Retype, word for word, every line from the one holding "PBE | 34.1 | - |" through the one holding "Calculated properties" in the entries below, both included, and only those lines.

Saved data entries:
*** Block opens ***

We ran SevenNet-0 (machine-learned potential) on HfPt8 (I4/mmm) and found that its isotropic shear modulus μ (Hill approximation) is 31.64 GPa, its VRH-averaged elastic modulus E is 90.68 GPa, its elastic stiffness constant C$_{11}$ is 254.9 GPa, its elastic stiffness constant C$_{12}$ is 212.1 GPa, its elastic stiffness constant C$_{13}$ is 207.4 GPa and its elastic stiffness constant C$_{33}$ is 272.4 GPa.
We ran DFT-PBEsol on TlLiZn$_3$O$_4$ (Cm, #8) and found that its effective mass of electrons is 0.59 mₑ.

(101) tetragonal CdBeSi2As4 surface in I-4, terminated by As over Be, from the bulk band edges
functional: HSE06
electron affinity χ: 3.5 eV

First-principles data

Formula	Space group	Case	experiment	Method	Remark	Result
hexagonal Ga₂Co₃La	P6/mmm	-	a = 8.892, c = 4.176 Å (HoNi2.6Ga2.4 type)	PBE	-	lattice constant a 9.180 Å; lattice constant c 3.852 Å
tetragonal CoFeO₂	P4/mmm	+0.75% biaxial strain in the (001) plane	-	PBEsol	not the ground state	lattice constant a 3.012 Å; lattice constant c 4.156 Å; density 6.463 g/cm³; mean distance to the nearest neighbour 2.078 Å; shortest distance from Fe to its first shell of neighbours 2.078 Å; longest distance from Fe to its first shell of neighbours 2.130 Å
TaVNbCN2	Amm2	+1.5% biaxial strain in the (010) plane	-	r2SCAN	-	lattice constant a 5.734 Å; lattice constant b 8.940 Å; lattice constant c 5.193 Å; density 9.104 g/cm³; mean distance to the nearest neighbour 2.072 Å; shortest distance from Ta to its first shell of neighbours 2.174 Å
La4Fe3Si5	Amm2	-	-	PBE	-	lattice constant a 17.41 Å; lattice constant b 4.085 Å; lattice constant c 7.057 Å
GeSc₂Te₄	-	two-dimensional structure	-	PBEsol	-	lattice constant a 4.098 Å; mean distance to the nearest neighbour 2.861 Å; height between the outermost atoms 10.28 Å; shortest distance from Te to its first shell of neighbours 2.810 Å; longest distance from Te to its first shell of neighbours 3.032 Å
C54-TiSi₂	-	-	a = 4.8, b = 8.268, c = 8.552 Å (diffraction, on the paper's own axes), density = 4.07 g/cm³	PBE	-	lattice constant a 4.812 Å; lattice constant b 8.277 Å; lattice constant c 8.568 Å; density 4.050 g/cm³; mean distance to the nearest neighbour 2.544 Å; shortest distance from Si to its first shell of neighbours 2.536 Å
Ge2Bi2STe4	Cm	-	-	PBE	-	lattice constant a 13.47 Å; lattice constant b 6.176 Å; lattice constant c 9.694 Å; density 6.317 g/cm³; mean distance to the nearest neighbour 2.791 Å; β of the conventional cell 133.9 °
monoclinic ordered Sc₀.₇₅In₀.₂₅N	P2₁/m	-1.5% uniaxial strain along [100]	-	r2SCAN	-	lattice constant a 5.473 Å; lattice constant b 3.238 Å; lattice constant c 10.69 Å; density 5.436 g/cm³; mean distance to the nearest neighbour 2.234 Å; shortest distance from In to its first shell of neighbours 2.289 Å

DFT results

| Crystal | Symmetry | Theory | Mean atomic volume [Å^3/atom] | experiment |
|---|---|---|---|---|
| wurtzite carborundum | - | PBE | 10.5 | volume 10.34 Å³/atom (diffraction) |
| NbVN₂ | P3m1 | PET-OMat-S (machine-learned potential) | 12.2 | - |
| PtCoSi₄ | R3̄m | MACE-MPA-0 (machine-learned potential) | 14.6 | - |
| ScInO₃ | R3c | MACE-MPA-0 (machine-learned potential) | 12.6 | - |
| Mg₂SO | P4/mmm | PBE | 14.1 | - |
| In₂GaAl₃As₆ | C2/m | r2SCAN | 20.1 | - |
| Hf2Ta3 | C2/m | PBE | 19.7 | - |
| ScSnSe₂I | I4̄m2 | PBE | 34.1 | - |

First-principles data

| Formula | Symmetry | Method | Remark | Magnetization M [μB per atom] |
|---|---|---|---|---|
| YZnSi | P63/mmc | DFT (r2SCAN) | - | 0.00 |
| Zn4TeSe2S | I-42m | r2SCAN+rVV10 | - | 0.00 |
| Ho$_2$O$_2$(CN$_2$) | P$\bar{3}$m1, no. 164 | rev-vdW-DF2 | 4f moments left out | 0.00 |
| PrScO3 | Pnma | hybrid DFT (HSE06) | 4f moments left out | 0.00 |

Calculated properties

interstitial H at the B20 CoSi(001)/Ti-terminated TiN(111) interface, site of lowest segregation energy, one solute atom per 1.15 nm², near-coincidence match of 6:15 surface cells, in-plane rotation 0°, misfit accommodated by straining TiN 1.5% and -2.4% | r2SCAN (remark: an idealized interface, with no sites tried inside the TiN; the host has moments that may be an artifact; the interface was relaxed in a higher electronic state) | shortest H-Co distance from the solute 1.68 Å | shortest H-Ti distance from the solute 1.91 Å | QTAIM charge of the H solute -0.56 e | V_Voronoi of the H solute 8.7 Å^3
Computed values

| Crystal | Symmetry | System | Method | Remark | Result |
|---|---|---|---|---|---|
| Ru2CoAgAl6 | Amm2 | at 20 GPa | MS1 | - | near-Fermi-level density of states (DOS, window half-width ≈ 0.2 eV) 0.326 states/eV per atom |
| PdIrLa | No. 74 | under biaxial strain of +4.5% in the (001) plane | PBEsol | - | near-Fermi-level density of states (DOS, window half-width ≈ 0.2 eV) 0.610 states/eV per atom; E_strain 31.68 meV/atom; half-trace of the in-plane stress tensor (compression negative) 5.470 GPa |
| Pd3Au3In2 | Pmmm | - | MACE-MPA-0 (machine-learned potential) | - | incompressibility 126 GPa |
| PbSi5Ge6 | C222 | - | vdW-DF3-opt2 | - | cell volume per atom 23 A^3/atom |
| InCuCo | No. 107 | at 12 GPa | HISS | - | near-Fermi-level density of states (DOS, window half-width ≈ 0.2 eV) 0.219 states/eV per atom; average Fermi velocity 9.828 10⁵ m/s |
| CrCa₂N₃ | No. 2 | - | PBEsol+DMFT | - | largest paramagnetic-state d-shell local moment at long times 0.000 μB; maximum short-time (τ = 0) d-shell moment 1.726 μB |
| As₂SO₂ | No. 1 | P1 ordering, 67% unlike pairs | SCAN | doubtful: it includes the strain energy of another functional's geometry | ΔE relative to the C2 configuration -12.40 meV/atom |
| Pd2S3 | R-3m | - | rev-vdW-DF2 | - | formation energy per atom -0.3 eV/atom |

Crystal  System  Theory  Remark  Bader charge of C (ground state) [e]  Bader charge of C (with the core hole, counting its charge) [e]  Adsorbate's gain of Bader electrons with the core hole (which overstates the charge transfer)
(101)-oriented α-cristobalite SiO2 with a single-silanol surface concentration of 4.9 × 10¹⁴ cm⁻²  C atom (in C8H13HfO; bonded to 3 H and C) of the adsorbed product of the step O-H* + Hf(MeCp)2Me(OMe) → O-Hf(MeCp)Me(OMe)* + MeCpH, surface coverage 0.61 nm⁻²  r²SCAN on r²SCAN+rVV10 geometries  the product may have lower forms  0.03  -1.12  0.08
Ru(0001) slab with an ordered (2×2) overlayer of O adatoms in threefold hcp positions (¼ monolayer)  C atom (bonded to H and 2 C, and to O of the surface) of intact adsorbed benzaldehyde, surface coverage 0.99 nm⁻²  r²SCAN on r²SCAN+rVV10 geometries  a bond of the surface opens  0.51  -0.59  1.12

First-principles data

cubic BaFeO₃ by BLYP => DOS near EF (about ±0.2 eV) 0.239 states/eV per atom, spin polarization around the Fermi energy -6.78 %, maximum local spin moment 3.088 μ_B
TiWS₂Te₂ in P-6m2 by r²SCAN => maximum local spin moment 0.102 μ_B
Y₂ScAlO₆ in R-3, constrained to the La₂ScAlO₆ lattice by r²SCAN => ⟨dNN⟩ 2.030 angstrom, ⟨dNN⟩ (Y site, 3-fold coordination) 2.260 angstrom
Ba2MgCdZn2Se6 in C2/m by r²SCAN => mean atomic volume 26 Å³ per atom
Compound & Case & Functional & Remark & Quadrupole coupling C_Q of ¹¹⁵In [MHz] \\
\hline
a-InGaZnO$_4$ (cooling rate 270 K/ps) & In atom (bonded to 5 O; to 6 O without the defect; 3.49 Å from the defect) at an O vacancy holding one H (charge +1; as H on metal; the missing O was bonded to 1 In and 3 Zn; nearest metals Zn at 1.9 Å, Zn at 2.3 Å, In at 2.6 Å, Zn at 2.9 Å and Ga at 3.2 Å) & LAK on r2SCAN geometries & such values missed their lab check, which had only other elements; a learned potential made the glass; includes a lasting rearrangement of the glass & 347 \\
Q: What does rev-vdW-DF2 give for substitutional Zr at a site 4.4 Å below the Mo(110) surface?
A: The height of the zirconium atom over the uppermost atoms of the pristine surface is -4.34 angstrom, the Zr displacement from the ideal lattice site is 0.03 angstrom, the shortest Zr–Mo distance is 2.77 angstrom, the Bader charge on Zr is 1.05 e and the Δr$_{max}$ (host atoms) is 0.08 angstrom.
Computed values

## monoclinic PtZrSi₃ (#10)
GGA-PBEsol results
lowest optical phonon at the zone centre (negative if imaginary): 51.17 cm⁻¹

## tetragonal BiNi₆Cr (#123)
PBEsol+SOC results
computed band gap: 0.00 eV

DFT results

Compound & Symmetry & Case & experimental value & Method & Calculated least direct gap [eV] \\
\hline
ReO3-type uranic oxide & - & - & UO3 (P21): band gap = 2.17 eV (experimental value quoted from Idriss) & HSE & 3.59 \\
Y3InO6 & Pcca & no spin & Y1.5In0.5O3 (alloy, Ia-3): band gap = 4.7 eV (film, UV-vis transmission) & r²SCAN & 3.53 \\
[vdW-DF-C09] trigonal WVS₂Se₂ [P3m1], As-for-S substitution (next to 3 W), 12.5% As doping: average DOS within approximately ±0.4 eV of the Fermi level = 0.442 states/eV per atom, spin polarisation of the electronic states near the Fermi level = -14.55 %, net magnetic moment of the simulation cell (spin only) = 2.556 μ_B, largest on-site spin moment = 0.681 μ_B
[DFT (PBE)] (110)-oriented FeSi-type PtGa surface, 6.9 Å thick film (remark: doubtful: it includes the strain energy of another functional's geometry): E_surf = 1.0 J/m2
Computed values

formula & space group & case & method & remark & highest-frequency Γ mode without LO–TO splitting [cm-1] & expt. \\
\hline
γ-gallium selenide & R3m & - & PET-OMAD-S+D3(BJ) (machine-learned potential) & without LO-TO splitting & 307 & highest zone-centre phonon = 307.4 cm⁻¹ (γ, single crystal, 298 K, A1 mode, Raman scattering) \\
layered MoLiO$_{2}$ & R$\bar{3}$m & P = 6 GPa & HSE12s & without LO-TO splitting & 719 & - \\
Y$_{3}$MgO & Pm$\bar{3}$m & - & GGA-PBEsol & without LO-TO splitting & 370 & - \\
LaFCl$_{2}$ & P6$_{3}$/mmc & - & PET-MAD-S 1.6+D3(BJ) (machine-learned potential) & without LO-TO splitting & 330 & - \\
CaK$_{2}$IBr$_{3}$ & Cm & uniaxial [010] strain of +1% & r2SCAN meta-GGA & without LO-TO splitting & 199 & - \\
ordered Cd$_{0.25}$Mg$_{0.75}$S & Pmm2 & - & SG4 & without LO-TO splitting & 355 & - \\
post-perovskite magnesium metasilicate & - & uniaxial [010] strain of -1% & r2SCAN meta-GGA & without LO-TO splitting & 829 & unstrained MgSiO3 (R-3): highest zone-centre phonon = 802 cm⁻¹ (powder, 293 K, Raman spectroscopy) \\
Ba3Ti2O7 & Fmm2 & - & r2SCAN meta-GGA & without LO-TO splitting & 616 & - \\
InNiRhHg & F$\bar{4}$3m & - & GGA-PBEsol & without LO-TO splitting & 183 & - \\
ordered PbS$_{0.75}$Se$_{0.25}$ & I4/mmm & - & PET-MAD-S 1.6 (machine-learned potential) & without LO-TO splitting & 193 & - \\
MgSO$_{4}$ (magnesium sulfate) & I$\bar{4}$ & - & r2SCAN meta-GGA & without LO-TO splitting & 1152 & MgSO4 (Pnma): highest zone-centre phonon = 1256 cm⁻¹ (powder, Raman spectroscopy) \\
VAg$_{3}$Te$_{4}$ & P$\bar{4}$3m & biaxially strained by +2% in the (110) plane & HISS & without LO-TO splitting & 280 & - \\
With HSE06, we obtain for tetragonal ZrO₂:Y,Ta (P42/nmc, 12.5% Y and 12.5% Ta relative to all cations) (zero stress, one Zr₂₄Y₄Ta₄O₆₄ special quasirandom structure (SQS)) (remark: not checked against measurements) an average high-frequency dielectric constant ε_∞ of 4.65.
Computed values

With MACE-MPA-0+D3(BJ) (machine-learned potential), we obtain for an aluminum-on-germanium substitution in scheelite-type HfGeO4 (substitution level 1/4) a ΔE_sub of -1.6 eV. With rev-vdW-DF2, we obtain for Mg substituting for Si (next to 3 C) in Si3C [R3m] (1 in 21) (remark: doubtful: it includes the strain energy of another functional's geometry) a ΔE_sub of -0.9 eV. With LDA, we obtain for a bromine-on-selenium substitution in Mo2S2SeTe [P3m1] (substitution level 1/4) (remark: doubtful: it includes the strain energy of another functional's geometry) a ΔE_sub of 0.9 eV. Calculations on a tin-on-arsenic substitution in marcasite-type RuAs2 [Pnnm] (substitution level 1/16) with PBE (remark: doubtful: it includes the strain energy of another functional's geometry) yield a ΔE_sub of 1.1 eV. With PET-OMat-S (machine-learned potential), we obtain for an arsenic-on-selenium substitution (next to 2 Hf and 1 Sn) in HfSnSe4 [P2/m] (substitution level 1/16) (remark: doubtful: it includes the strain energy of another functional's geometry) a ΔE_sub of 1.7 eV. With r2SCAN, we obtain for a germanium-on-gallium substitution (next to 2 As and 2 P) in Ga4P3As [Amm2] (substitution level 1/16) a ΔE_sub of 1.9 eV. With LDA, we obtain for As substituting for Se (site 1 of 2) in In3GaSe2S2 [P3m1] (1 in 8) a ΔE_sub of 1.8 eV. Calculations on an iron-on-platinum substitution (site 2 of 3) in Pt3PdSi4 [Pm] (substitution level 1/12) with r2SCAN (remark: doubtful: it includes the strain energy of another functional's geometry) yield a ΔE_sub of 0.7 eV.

*** Block closes ***

RESULT OF THIS EXERCISE:
| ScSnSe₂I | I4̄m2 | PBE | 34.1 | - |

First-principles data

| Formula | Symmetry | Method | Remark | Magnetization M [μB per atom] |
|---|---|---|---|---|
| YZnSi | P63/mmc | DFT (r2SCAN) | - | 0.00 |
| Zn4TeSe2S | I-42m | r2SCAN+rVV10 | - | 0.00 |
| Ho$_2$O$_2$(CN$_2$) | P$\bar{3}$m1, no. 164 | rev-vdW-DF2 | 4f moments left out | 0.00 |
| PrScO3 | Pnma | hybrid DFT (HSE06) | 4f moments left out | 0.00 |

Calculated properties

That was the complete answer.